United States’ Income Inequality

2 minute read

United States' Income Inequality

Follow along on Google Colab.

Open In Colab

License

The license for the code and the visual: CC BY-SA 4.0.

Introduction

This was inspired by the Switerland’s regional income (in-equality) thematic map by Timo Grossenbacher and Angelo Zehr. Grossenbacher and Zehr’s map was generated using ggplot2 and sf from R, and uses geographical features to enhance the visual. However, this map of the United States’ Income Inequality was generated using plotly on Python, and touched up with Adobe Illustrator. Furthermore, this does not consider geographical features, but it would be interesting to implement if the data are available.

This was originally posted on r/dataisbeautiful.

Import packages

# Data
from urllib.request import urlopen
import json
import pandas as pd

# Plotly
import plotly.express as px

Data

OUTPUT_PATH = Path.cwd().joinpath('output').resolve()

# create output path if it does not exist:
OUTPUT_PATH.mkdir(parents=True, exist_ok=True)
with urlopen('https://raw.githubusercontent.com/plotly/datasets/master/geojson-counties-fips.json') as response:
    counties = json.load(response)

The geojson file containing the geometries for the counties was posted by plotly on their Github.

df_gini = pd.read_csv(r'https://raw.githubusercontent.com/lokdoesdata/us-income-inequality/main/data/gini.csv')
df_income = pd.read_csv(r'https://raw.githubusercontent.com/lokdoesdata/us-income-inequality/main/data/income.csv')

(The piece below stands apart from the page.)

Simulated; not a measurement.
{"formula": "Cu2MgSiSeS3", "space_group": "Cm", "property": "point defect", "of": {"defect": "Al on Mg's site"}, "method": {"name": "r²SCAN supercell at one k-point, searched from several starting structures in PBEsol, corrected for its size, and set against HSE06's band edges", "program": "VASP 6.6.1, with our DFT code for the band edges and the permittivity, and pydefect 0.10.1 for the correction"}, "notes": ["Charges from +1 to −1 were calculated, in a supercell of 48 atoms whose images lie 10.1 Å apart. There, at one mean-value k-point, away from Γ, VASP relaxed twelve defect structures with PBEsol, and then, with r²SCAN, the best at each charge that the defect held. A relaxation stops, often at its first step in the second functional, once it is predicted to gain under 4 meV more in the first or 8 meV in the second, and that gain is counted. One that runs out of steps may have up to 50 meV left. The size correction (after Kumagai and Oba) uses a static permittivity of 8.4 to 8.6 by axis.", "The remaining notes are on the crystal's structure and ground state.", "r²SCAN puts Cu's and Ag's filled d levels too high, so such a compound's gap is typically 0.6 to 1.1 eV too narrow, and can close."], "caution": "Some of these results are doubtful; see the notes after them.", "structure": {"cell": {"a": 7.73, "b": 7.718, "c": 6.441, "beta": 126.28}, "sites": [["Cu", "4b", 0, 0.236, 0], ["Mg", "2a", 0.4921, 0, 0.4727], ["Si", "2a", 0.9837, 0, 0.4826], ["Se", "2a", 0.3494, 0, 0.746], ["S", "2a", 0.8867, 0, 0.7336], ["S", "4b", 0.3639, 0.2769, 0.234]], "relaxed_in": "r²SCAN", "starting_structure": "a calculated one from the Open Quantum Materials Database"}, "values": {"host_band_gap_eV": 2.69, "stable_charges": [1, 0, -1], "transition_levels": [{"charges": "+1/0", "above_valence_band_eV": 2.22, "below_conduction_band_eV": 0.47}, {"charges": "0/-1", "above_valence_band_eV": 2.44, "below_conduction_band_eV": 0.24}], "formation_energy_with_fermi_level_at_valence_band_top_eV": {"+1": -0.06, "0": 2.16, "-1": 4.6}, "formation_energy_with_fermi_level_in_mid_gap_eV": 1.28, "growth_for_these_energies": {"favours_the_defect": "most", "chemical_potentials_from_elements_at_0_K_eV": {"Al": -2.14, "Mg": -2.5}, "in_equilibrium_with": ["the phases into which the crystal would decompose, in its place", "elemental Cu", "solid Cu₃SiS₄ from Alexandria", "solid Mg₂SiS₄ from the Materials Project", "solid CuAlS₂ from the Materials Project", "solid Cu₅Si₂S₇ (structure by analogy)"]}, "unpaired_electrons": {"+1": 0, "0": 1, "-1": 0}, "capture_of_a_carrier": {"charge_before": 0, "captures": "hole", "zero_phonon_line_eV": 2.22, "relaxation_energy_eV": 0.37, "mean_phonon_energy_meV": 32, "huang_rhys_factor": 11.8, "classical_barrier_to_nonradiative_capture_eV": 2.29, "emission_peak_if_radiative_eV": 1.85, "emission_width_at_300_K_eV": 0.35}}, "ground_state": {"method": "r²SCAN", "program": "our DFT code", "energy_above_hull_meV_per_atom": 15, "magnetic_order": "none"}, "notes_on_the_results": {"notes": ["Aligned by the mean electrostatic potential, HSE06's valence-band top lies 0.72 eV below r²SCAN's, and its conduction-band bottom 0.07 eV above r²SCAN's, whose gap is 1.89 eV with the supercell's settings. Unless it is said below, a deep level stays put while those edges move, so its depth changes by that edge's shift.", "At a charge of +1, it has 3 S at 2.31 to 2.35 Å and 1 Se at 2.44 Å, where Mg had 3 S at 2.47 Å and 1 Se at 2.57 Å. At a charge of 0, with one unpaired electron and 54% of the atoms' spin on one Al and two Si, it has 3 S at 2.33 to 2.39 Å and 1 Se at 2.49 Å, where Mg had 3 S at 2.47 Å and 1 Se at 2.57 Å. At a charge of −1, it has 2 S at 2.36 to 2.42 Å, 2 Cu at 2.42 Å and 1 Se at 2.46 Å, where Mg had 3 S at 2.47 Å and 1 Se at 2.57 Å (of which 1 S is now 3.22 Å away), and lies 0.9 Å off the site.", "These energies put the crystal 15 meV per atom above its competing phases of other formulas, which is within the functional's error, so it is taken as level with them, which narrows the chemical potentials' range or fixes them.", "At a charge of 0 the defect can capture a hole from the valence-band top, which frees 2.22 eV. The atoms then move, by 3.0 amu^½ Å in mass-weighted distance, and give 0.37 eV to phonons, so the emission peaks at 1.85 eV. Of that relaxation, 0.07 eV is the correction for the cell's size, mostly for the ions' polarisation beyond it. The motion and its forces are only those within the cell. By the forces that set off that motion, the phonons' mean energy is 32 meV, and so the Huang–Rhys factor is 12. That makes the band 0.26 eV wide at half its height in the cold, and 0.35 eV at 300 K. The two states' parabolas cross 2.3 eV up, which is the classical barrier to capture without light. Any error in HSE06's gap passes into these energies. Stiff modes rule the phonons' mean energy, so the Huang–Rhys factor is a lower bound. In our tests in GaN, this method's emission peaks were 0.15 to 0.9 eV too low.", "With the Fermi level less than 0.06 eV above the valence-band top its energy is below zero, so it would form until it had pushed the Fermi level back.", "The charge 0 is stable by only 0.11 eV, which is within this method's error, so it may not be stable at all. Only the nearest neighbours are listed, so longer bonds may be left out. HSE06 often makes so wide a gap too narrow, by a few tenths of an eV or, in the widest, by over 2 eV, so levels may lie further from one edge or both than is given, and one just inside the true gap may be missed. The edges' error also passes into the formation energies of charged states, and of those with a shallow or localised carrier."], "on_the_method": {"known_error": "Twenty donors' levels were 0.15 eV from measured ones on average, but the seven deeper than 0.1 eV were 0.4 off and the worst 1.4; formation energies were 0.5 eV off for Schottky and Frenkel pairs, nearly all in halides, and a like calculation of neutral oxygen vacancies was 0.8 eV off."}}, "run_times": {"this_property": ["Our DFT code, r²SCAN single point (8 atoms, 60 k-points): 10 s on 4 vCPUs (AMD EPYC).", "Our DFT code, HSE06 single point with band energies (8 atoms, 60 k-points, bands at 3 k-points): 53 s on 16 vCPUs (AMD EPYC).", "Our DFT code, r²SCAN single point with band energies (8 atoms, 128 k-points, bands at 4 k-points): 16 s on 4 vCPUs (AMD EPYC).", "Our DFT code, r²SCAN DFPT Γ-point phonons, permittivity and Born charges with their ground state (8 atoms, 100 k-points, further k-points of its own for the field's response): 38 s on 16 vCPUs (AMD EPYC).", "pydefect, finite-size charge corrections, 16 runs: 2 to 3 s each on 4 vCPUs (AMD EPYC), summing to 34 s.", "Its runs, timed or not, include those on the perfect crystal, and any on an element, but not those behind its hull of competing phases."]}}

df = df_gini.merge(df_income[['GEO_ID', 'Mean Income']], on = 'GEO_ID')
df['fips'] = df['GEO_ID'].str[-5:]

The data used were the Gini index of income inequality and the mean income by county. They were both obtained from the United States’ Census 2018 ACS 5-Year Estimates.

Calculation

gini_1 = df['Gini'].quantile(1/3)
gini_2 = df['Gini'].quantile(2/3)

df['gini quartile'] = df['Gini'].apply(
    lambda x: 3 if x >= gini_2 else 2 if x >= gini_1 else 1)

income_1 = df['Mean Income'].quantile(1/3)
income_2 = df['Mean Income'].quantile(2/3)

df['income quartile'] = df['Mean Income'].apply(
    lambda x: 3 if x >= income_2 else 2 if x >= income_1 else 1)

df['color scale'] = df['gini quartile'].astype(str) + ' - ' + df['income quartile'].astype(str)

Both Gini index and Mean income were divided into thirds based on the percentile. Combining the two creates a three-by-three bivariate color scale.

Visual

color_scale = {
    '3 - 3': '#3F2949', # high inequality, high income
    '2 - 3': '#435786',
    '1 - 3': '#4885C1', # low inequality, high income
    '3 - 2': '#77324C',
    '2 - 2': '#806A8A', # medium inequality, medium income
    '1 - 2': '#89A1C8',
    '3 - 1': '#AE3A4E', # high inequality, low income
    '2 - 1': '#BC7C8F',
    '1 - 1': '#CABED0', # low inequality, low income
}

fig = px.choropleth(df, 
                    geojson=counties, 
                    locations='fips', 
                    color='color scale',
                    color_discrete_map=color_scale,
                    scope='usa'
                   )

fig.update_layout(margin={'r':0, 't':0, 'l':0, 'b':0})
raw
Untouched, low quality, static export of United States’ Income Inequality (for demonstration only)

The visual was exported into a PDF and additional enhancements were done on Adobe Illustrator.